In Re Thomas

16 S.E. 226 | N.C. | 1892

The court so construed the Act of 1784 (Rev. Stat., chap. 122, secs. 1 and 6) as to allow wills disposing of real and personal estate to be proven in common form by one of the two necessary subscribing witnesses; but it (413) was declared essential to the sufficiency of the probate, in order to pass land, that the single witness examined should appear to have sworn that another subscribing witness, as well as himself, attested in the presence of the testator, or that some other witness should depose to the fact of signing in presence of the testator by the subscribing witness who was not sworn. Blount v. Patton, 9 N.C. 241; Jenkins v. Jenkins,96 N.C. 254.

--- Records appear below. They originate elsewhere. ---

Q: What does r²SCAN give for Ni2Si3 (P63/mmc)?
A: The volume is 13 Å³/atom.

Task: estimate the r²SCAN result for ordered Hf₀.₅Ti₀.₅NiW (Imm2).
Answer: density of states within about 0.2 eV of the Fermi level 1.157 states/eV per atom

Task: estimate the PET-OMAD-S (machine-learned potential) result for Cd2Zn4S3Se3 (P3m1) (+1% biaxial strain in the (10-10) plane, other dimensions held) (remark: without LO-TO splitting).
Answer: top optical phonon 312 cm-1

Task: estimate the SOGGA result for IrPt₃ (I4/mmm).
Answer: resistivity times mean free path, ρλ (in the basal plane) 4.177 10⁻¹⁶ Ω m² and resistivity times mean free path, ρλ (along c) 5.302 10⁻¹⁶ Ω m²

Q: What does AM05 give for Mg₂ScPd₃ (P4/mmm) (-1.5% uniaxial deformation along [110])?
A: The density of states within about 0.2 eV of the Fermi level is 0.459 states/eV per atom and the uniaxial stress, positive in tension is -2.174 GPa.

Q: What does PBEsol give for ZrGe₂ (zirconium digermanide) (P6₂22)?
A: The density of states within about 0.2 eV of the Fermi level is 0.420 states/eV per atom.

Q: What does r2SCAN+D3(BJ) give for NaBrF₂ (P6₃/mmc)?
A: The volume is 18 Å³/atom.

Task: estimate the rev-vdW-DF2 result for Mg₃Ca (P6₃/mmc) (same cell size and shape as Mg₃Y).
Answer: density of states within about 0.2 eV of the Fermi level 0.544 states/eV per atom

Q: What does BEEF-vdW give for SrCaHg2Sn2 (P3m1)?
A: The energy of formation is -0.4 eV/atom.

Task: estimate the r2SCAN+D3(BJ) result for Ti₂Al (Cmcm) (same cell size and shape as V₂Al).
Answer: net moment 0.5 μB/atom

Task: estimate the PBEsol result for CaHg (Cmcm) (same cell size and shape as CaZn).
Answer: lowest optical phonon at the zone centre (negative if imaginary) 50.63 cm⁻¹

Task: estimate the mBJ result for wurtzite GaAs (P63mc).
Answer: calculated band gap 1.5 eV
As measured, GaAs (phase not stated) has a band gap of 1.42 eV (298 K, direct, high purity).

Task: estimate the HSE06 result for Ni₅Ge (P2/m) (remark: doubtful: the cells may be in different spin or electronic states, so their differences needn't come from the stated change).
Answer: volume 11 Å³/atom

Q: What does PET-OMAD-S (machine-learned potential) give for Zr₄AuGe (I422)?
A: The energy of formation is -0.6 eV/atom.

Q: What does optB88-vdW give for W₂IrAg (Pmmm)?
A: The volume is 16 Å³/atom.

Task: estimate the PET-MAD-S 1.6 (machine-learned potential) result for Y₆MoO₁₂ (R3̄) (+1.5% uniaxial deformation along [112̄0]).
Answer: energy relative to the unstrained cell 1.399 meV/atom and uniaxial stress, positive in tension 2.187 GPa

Task: estimate the BEEF-vdW result for Nb2Ag (I4/mcm) (remark: without LO-TO splitting).
Answer: top optical phonon 267 cm-1

Task: estimate the MACE-MPA-0 (machine-learned potential) result for CdS (R3m) (+2.25% biaxial strain in the (0001) plane, other dimensions held).
Answer: lowest optical phonon at the zone centre (negative if imaginary) 29.12 cm⁻¹

Task: estimate the MACE-MPA-0 (machine-learned potential) result for LaAuO2 (R-3m) (+1% biaxial strain in the (0001) plane).
Answer: lowest optical phonon at the zone centre (negative if imaginary) 75.61 cm⁻¹

Q: What does PET-MAD-S 1.6 (machine-learned potential) give for In5N2PSbAs (Cm) (remark: without LO-TO splitting)?
A: The top optical phonon is 486 cm-1.

Task: estimate the HSE06+D3(BJ) result for As₂Se₃ (arsenic selenide) (C2/m).
Answer: volume 22 Å³/atom
Experimentally, As2Se3 (C2/m) has a volume of 23.13 Å³/atom (diffraction).

Q: What does optB88-vdW give for CsIrS2 (P63/mmc)?
A: The volume is 23 Å³/atom.

Q: What does r²SCAN give for Ca₃Zn (Pm3̄m) (remark: doubtful)?
A: The mean Fermi velocity is 2.984 10⁵ m/s.

Task: estimate the MGGAC result for ordered Sn₀.₅Ge₀.₅O₂ (P2₁2₁2).
Answer: calculated band gap 2.7 eV

Task: estimate the HSE06+BSE result for HfSiGe2O8 (Cmmm).
Answer: refractive index at 589 nm with excitons 2.002

Q: What does vdW-DF3-opt1 give for InN (indium nitride) (sheared by +3% between the [11̄00] and [0001] axes)?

Where the probate court undertook to set out the proof in extenso, it was fatally defective if the fact of signing in presence of the testator by the subscribing witness who was not sworn was not made to appear, but it was held sufficient evidence of the probate of a will in common form where the clerk certified that "it was proved in open court by H. G., a subscribing witness, and recorded," upon the principle that all things were presumed to have been done properly, and therefore it would be taken for granted that the witness actually examined, testified that the other witness also signed in presence of the testator. Harven v. Springs,32 N.C. 181; Mayo v. Jones, 78 N.C. 404. The right to thus set up the will in common form was said to be a temporary measure for the protection of estates (Etheridge v. Corprew, 48 N.C. 14), Randolph v.Hughes, 89 N.C. 428, as the next of kin could still demand, within a reasonable time thereafter, that such probate be recalled, and that the will be proved per testes, in solemn form, which involved necessarily the examination of all of the subscribing witnesses who were living and within the jurisdiction of the court, and that the handwriting of such as were dead or could not be brought before the court by its process should be proven. Ralston v. Telfair, 18 N.C. 482;Bethell v. Moore, 19 N.C. 311. Section 20, chapter 119, of Rev. Code, made it necessary to prove wills disposing of personalty as well as those devising real estate in same manner. Osborne v. Leak, 89 N.C. 433.

The Code, sec. 2136, in so far as it affects the sufficiency of (414) the probate in the case at bar, contains the same provision as to signing in the presence of the testator as the section of the Revised Statutes construed in those cases; but section 2148 provides that written wills with witnesses "must be admitted to probate only on the oath of at least two of the subscribing witnesses, if living; but when any one or more of the subscribing witnesses to said will are dead, or reside out of the State, or are insane, or otherwise incompetent to testify, then such proof may be taken of the handwriting both of the testator and of the witness or witnesses so dead, absent, insane or incompetent, and also of *260 such other circumstances as will satisfy the clerk of the Superior Court of the genuineness and the due execution of such will." The requirement that two witnesses should be examined was first enacted as a part of the Revised Code (chap. 119, sec. 15) and took effect on 1 January, 1856. Jenkins v.Jenkins, supra.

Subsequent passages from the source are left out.